Tuesday, July 12, 2011

Clarity...

When one goes to get themselves a pair of spectacles, the eye-test consists of lens combinations being changed around depending how clear you can see out of them. Wipers on a windscreen of a car only exist so that when it rains, you can wipe off the distracting droplets and clearly see the road ahead. Concepts aren't understood unless they're crystal clear. Where, I ask, does this lead us? It only leads me to believe that unless and until something doesn't have a certain amount of clarity, it doesn't work for us.

In viewing how clarity makes us more comfortable with the new adjustment we have to make, the concept of clarity is actually, in my understanding, the basis of all human relationships. Unless we're clear about the relationship and what it means to us, we cannot develop the right degree of trust, love, understanding and sacrifice.
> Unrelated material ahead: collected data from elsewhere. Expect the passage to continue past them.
Relaxed structures: Sc3Co2Si3

In Sc3Co2Si3, one Si atom in 18 (next to 3 Co, 5 Sc and 1 Si) was replaced by Zn or Sb. All runs used one cell of 48 atoms, in which the atoms and the lattice relaxed.

Sc3Co2Si3 (Cmcm), relaxed in r2SCAN:
{"group": "Cmcm", "cell": {"a": 3.91, "b": 9.901, "c": 12.766}, "sites": [["Co", "8f", 0, 0.2845, 0.5815], ["Sc", "4c", 0, 0.1427, 0.25], ["Sc", "8f", 0, 0.4192, 0.1126], ["Si", "4c", 0, 0.1644, 0.75], ["Si", "8f", 0, 0.114, 0.0411]]}

Sc3Co2Si3 (Cmcm), relaxed in HSE06:
{"group": "Cmcm", "cell": {"a": 3.911, "b": 9.869, "c": 12.706}, "sites": [["Co", "8f", 0, 0.2853, 0.5781], ["Sc", "4c", 0, 0.1422, 0.25], ["Sc", "8f", 0, 0.4183, 0.1128], ["Si", "4c", 0, 0.1634, 0.75], ["Si", "8f", 0, 0.1141, 0.0413]]}

Zn substituting for Si (next to 3 Co, 5 Sc and 1 Si) in Sc3Co2Si3 (Cmcm), 1 in 18, relaxed in r2SCAN:
48
Lattice="5.8842 4.9482 0.0074 -5.8842 4.9482 0.0074 0 0.019 12.7842" pbc="T T T"
Si 0.015 1.115 0.519
Si -1.976 6.063 0.526
Zn 1.961 6.076 0.502
Co 1.961 2.13 1.046
Co -1.868 2.15 1.128
Co -0.094 7.099 1.136
Sc -3.923 4.117 1.434
Sc -0.017 4.125 1.449
Sc 3.94 4.125 1.449
Sc -0.031 1.414 3.195
Si -1.969 3.335 3.235
Si 1.961 3.3 3.205
Sc -1.931 6.362 3.202
Sc 1.961 6.367 3.189
Si 0.008 8.283 3.243
Sc -3.923 4.171 4.966
Sc 0.008 4.159 4.959
Sc 3.915 4.159 4.959
Co -1.959 2.145 5.372
Co 1.961 2.142 5.369
Co -0.002 7.093 5.379
Si 0 1.142 5.867
Si -1.962 6.09 5.875
Si 1.961 6.091 5.867
Si -1.962 3.832 6.925
Si 1.961 3.833 6.924
Si 0.001 8.78 6.932
Co 0 2.831 7.427
Co -1.962 7.779 7.434
Co 1.961 7.776 7.427
Sc -3.923 5.765 7.844
Sc -0.003 5.759 7.838
Sc 3.926 5.759 7.838
Si -0.003 1.655 9.581
Sc -1.981 3.556 9.598
Sc 1.961 3.564 9.594
Si -1.958 6.603 9.588
Si 1.961 6.582 9.583
Sc 0.019 8.504 9.605
Sc -3.923 5.755 11.34
Sc -0.003 5.778 11.362
Sc 3.926 5.778 11.362
Co 1.961 7.898 11.604
Co 0.003 2.816 11.735
Co -1.964 7.764 11.742
Si 1.961 3.812 12.25
Si -1.958 3.793 12.282
Si -0.003 8.741 12.29

Zn substituting for Si (next to 3 Co, 5 Sc and 1 Si) in Sc3Co2Si3 (Cmcm), 1 in 18, relaxed in PBEsol:
48
Lattice="5.8483 4.9139 0.0074 -5.8483 4.9139 0.0074 0 0.0192 12.7028" pbc="T T T"
Si 0.014 1.105 0.515
Si -1.964 6.019 0.522
Zn 1.949 6.033 0.495
Co -1.861 2.138 1.136
Co 1.949 2.119 1.056
Co -0.088 7.052 1.144
Sc -3.899 4.099 1.431
Sc -0.019 4.11 1.446
Sc 3.918 4.11 1.446
Sc -0.026 1.404 3.174
Si -1.957 3.315 3.219
Si 1.949 3.283 3.187
Sc -1.924 6.318 3.181
Sc 1.949 6.322 3.165
Si 0.008 8.229 3.227
Sc 0.008 4.143 4.922
Sc 3.891 4.143 4.922
Sc -3.899 4.155 4.931
Co -1.947 2.135 5.325
Co 1.949 2.133 5.32
Co -0.002 7.049 5.333
Si 0 1.134 5.828
Si -1.95 6.048 5.836
Si 1.949 6.049 5.827
Si -1.95 3.807 6.883
Si 1.949 3.808 6.882
Si 0.001 8.721 6.89
Co 0 2.807 7.394
Co -1.95 7.721 7.402
Co 1.949 7.717 7.394
Sc -3.899 5.712 7.799
Sc -0.003 5.707 7.792
Sc 3.902 5.707 7.792
Si -0.002 1.64 9.519
Sc -1.965 3.533 9.536
Sc 1.949 3.541 9.534
Si 1.949 6.535 9.517
Si -1.948 6.554 9.526
Sc 0.015 8.447 9.544
Sc -3.899 5.701 11.262
Sc -0.004 5.726 11.283
Sc 3.903 5.726 11.283
Co 1.949 7.833 11.518
Co 0.004 2.795 11.645
Co -1.953 7.709 11.653
Si -1.946 3.768 12.203
Si 1.949 3.789 12.174
Si -0.004 8.682 12.21

Zn substituting for Si (next to 3 Co, 5 Sc and 1 Si) in Sc3Co2Si3 (Cmcm), 1 in 18, relaxed in HSE06:
48
Lattice="5.8882 4.9357 0.0095 -5.8882 4.9357 0.0095 0 0.0246 12.7206" pbc="T T T"
Si 0.011 1.124 0.517
Si -1.974 6.06 0.527
Zn 1.963 6.067 0.506
Co 1.963 2.12 0.99
Co -1.854 2.158 1.088
Co -0.109 7.094 1.098
Sc -3.925 4.109 1.425
Sc -0.016 4.1 1.443
Sc 3.941 4.1 1.443
Sc -0.045 1.414 3.178
Si -1.973 3.349 3.217
Si 1.963 3.302 3.187
Sc -1.918 6.35 3.188
Sc 1.963 6.362 3.193
Si 0.011 8.285 3.227
Sc 0.006 4.141 4.934
Sc 3.919 4.141 4.934
Sc -3.925 4.164 4.943
Co -1.963 2.136 5.383
Co 1.963 2.131 5.38
Co 0 7.071 5.392
Si -0.002 1.144 5.833
Si -1.961 6.08 5.843
Si 1.963 6.083 5.849
Si -1.963 3.821 6.895
Si 1.963 3.821 6.891
Si 0 8.756 6.905
Co -0.001 2.832 7.353
Co -1.962 7.768 7.362
Co 1.963 7.771 7.363
Sc -3.925 5.761 7.806
Sc -0.004 5.751 7.805
Sc 3.929 5.751 7.805
Si -0.004 1.636 9.534
Sc 1.963 3.555 9.539
Si -1.959 6.572 9.543
Sc -1.991 3.543 9.553
Si 1.963 6.544 9.55
Sc 0.029 8.479 9.563
Sc -3.925 5.748 11.289
Sc -0.01 5.765 11.306
Sc 3.936 5.765 11.306
Co 1.963 7.905 11.587
Co 0.003 2.816 11.715
Co -1.965 7.752 11.724
Si -1.958 3.786 12.226
Si 1.963 3.796 12.176
Si -0.005 8.721 12.235

Sb substituting for Si (next to 3 Co, 5 Sc and 1 Si) in Sc3Co2Si3 (Cmcm), 1 in 18, relaxed in r2SCAN:
48
Lattice="5.9125 4.9372 0.0196 -5.9125 4.9372 0.0196 0 0.0505 12.8888" pbc="T T T"
Si 0.035 1.114 0.504
Si -2.005 6.051 0.523
Sb 1.971 6.168 0.517
Co 1.971 2.071 1.147
Co -1.777 2.156 1.253
Co -0.194 7.093 1.273
Sc -3.942 4.138 1.484
Sc -0.035 4.115 1.482
Sc 3.977 4.115 1.482
Sc 0.007 1.423 3.223
Sc -1.978 6.36 3.243
Si -1.968 3.332 3.313
Si 1.971 3.336 3.261
Sc 1.971 6.363 3.324
Si -0.003 8.269 3.333
Sc -3.942 4.177 5.025
Sc 0.004 4.173 5.027
Sc 3.938 4.173 5.027
Co -1.972 2.149 5.448
Co 1.971 2.153 5.428
Co 0.001 7.087 5.467
Si 0.003 1.161 5.917
Si -1.974 6.098 5.936
Si 1.971 6.087 5.961
Si -1.974 3.837 6.996
Si 1.971 3.834 6.992
Si 0.003 8.774 7.016
Co 0.002 2.845 7.482
Co -1.973 7.783 7.501
Co 1.971 7.771 7.479
Sc -3.942 5.772 7.919
Sc -0.024 5.756 7.903
Sc 3.966 5.756 7.903
Si 0 1.684 9.641
Si 1.971 6.577 9.599
Sc -2.004 3.577 9.683
Sc 1.971 3.574 9.672
Si -1.97 6.621 9.66
Sc 0.033 8.515 9.702
Sc -3.942 5.741 11.436
Sc -0.031 5.787 11.403
Sc 3.973 5.787 11.403
Co 1.971 7.979 11.497
Co -0.019 2.854 11.794
Co -1.951 7.791 11.814
Si 1.971 3.702 12.348
Si -1.991 3.79 12.405
Si 0.021 8.727 12.424

Sb substituting for Si (next to 3 Co, 5 Sc and 1 Si) in Sc3Co2Si3 (Cmcm), 1 in 18, relaxed in PBEsol:
48
Lattice="5.8763 4.9037 0.0194 -5.8763 4.9037 0.0194 0 0.0501 12.8004" pbc="T T T"
Si 0.035 1.102 0.5
Si -1.993 6.006 0.52
Sb 1.959 6.125 0.515
Co -1.774 2.146 1.248
Co 1.959 2.07 1.151
Co -0.185 7.05 1.268
Sc -3.918 4.122 1.481
Sc -0.034 4.1 1.476
Sc 3.952 4.1 1.476
Sc 0.01 1.414 3.202
Si 1.959 3.323 3.239
Sc -1.969 6.318 3.221
Si -1.957 3.318 3.291
Sc 1.959 6.323 3.303
Si -0.002 8.222 3.31
Sc -3.918 4.164 4.987
Sc 0.005 4.16 4.988
Sc 3.912 4.16 4.988
Co -1.96 2.14 5.393
Co 1.959 2.144 5.371
Co 0.001 7.044 5.413
Si 0.002 1.154 5.874
Si 1.959 6.047 5.922
Si -1.961 6.058 5.893
Si -1.961 3.812 6.949
Si 1.959 3.808 6.946
Si 0.002 8.716 6.969
Co 0.002 2.821 7.448
Co 1.959 7.719 7.445
Co -1.961 7.725 7.467
Sc -3.918 5.719 7.867
Sc -0.023 5.704 7.855
Sc 3.94 5.704 7.855
Si 1.959 6.526 9.534
Si 0.001 1.664 9.575
Sc 1.959 3.549 9.604
Sc -1.985 3.55 9.615
Si -1.96 6.568 9.594
Sc 0.026 8.454 9.635
Sc -0.028 5.727 11.321
Sc 3.946 5.727 11.321
Sc -3.918 5.697 11.353
Co 1.959 7.91 11.426
Co -0.023 2.829 11.7
Co -1.935 7.732 11.719
Si 1.959 3.682 12.261
Si -1.98 3.765 12.319
Si 0.021 8.669 12.338

Sb substituting for Si (next to 3 Co, 5 Sc and 1 Si) in Sc3Co2Si3 (Cmcm), 1 in 18, relaxed in HSE06:
48
Lattice="5.9105 4.9236 0.0217 -5.9105 4.9236 0.0217 0 0.0561 12.8292" pbc="T T T"
Si 0.037 1.116 0.496
Si -2.007 6.04 0.518
Sb 1.97 6.172 0.496
Co 1.97 2.055 1.108
Co -1.76 2.135 1.244
Co -0.21 7.058 1.266
Sc -3.94 4.126 1.483
Sc -0.041 4.119 1.481
Sc 3.981 4.119 1.481
Sc 0.005 1.429 3.204
Si 1.97 3.345 3.245
Sc -1.975 6.353 3.226
Si -1.97 3.333 3.302
Sc 1.97 6.346 3.291
Si 0 8.257 3.323
Sc -3.94 4.157 4.997
Sc -0.001 4.163 5.006
Sc 3.941 4.163 5.006
Co 1.97 2.146 5.446
Co -1.969 2.137 5.461
Co -0.001 7.06 5.482
Si 0.007 1.16 5.887
Si -1.977 6.084 5.909
Si 1.97 6.079 5.927
Si -1.977 3.827 6.97
Si 1.97 3.824 6.966
Si 0.007 8.75 6.991
Co 0.004 2.846 7.405
Co 1.97 7.748 7.411
Co -1.974 7.769 7.427
Sc -0.031 5.745 7.868
Sc 3.972 5.745 7.868
Sc -3.94 5.765 7.897
Si 1.97 6.536 9.544
Si -0.001 1.678 9.602
Sc -2.019 3.57 9.642
Sc 1.97 3.568 9.634
Si -1.969 6.601 9.624
Sc 0.049 8.494 9.663
Sc -0.029 5.785 11.347
Sc 3.97 5.785 11.347
Sc -3.94 5.716 11.382
Co 1.97 7.97 11.424
Co -0.007 2.86 11.789
Co -1.964 7.783 11.81
Si 1.97 3.699 12.304
Si -1.996 3.771 12.359
Si 0.025 8.694 12.381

If I am unclear about where I stand in any bond, I'm not going to be able to do full justice to it or even take it forward from where it is.

Between friends, clarity is what can make them stronger and more together. Between parent and child, the clarity brings them both round to each other's point of view, which is needed because misunderstandings there cause only hurt, and no happiness. Between siblings, its important to be clear about how they are with each other. The reason why my brother and I are as together as we are or understand each other the way we do, is because we both are equally sure of where we stand in each other's lives. Sure we have our altercations, but those also are not without the understanding of where the other person comes from.

Between those in love, it is perhaps the most important thing. I cannot sustain a relationship that is not clearly defined for me. Not saying that everything needs to have boundaries, or demarcations, but everything does need to be clear. It needs to be all there, or not at all. I've had to be in situations where because I wasn't clear in my head about where I wanted to be, the other person and I suffered the consequences because we were not clear about what we wanted, and hence couldn't be fully honest with each other.

A few years after that incident happened [details of which are unimportant], fate played a funny trick and I was in the same situation again. Amazingly enough, I learned that unless I came clean and clearly explained everything that was in my head and heart, I wouldn't get an honest response on the other end. And I did, because I was clear about where I was going which generated a level of trust and acceptance. And I'm glad that it happened the way it did because despite the hurt, I know that I'm not hanging in mid-air, in limbo, without reason enough to believe in any side of the story.

At the end of the day, it is only fair to someone that you are completely clear about your stance. Not stubborn, but clear. Only if someone else can understand your point, can feel what you do, and can see what you see, will they be able to reciprocate. Remember, unless you see the picture clearly, the glasses just aren't right.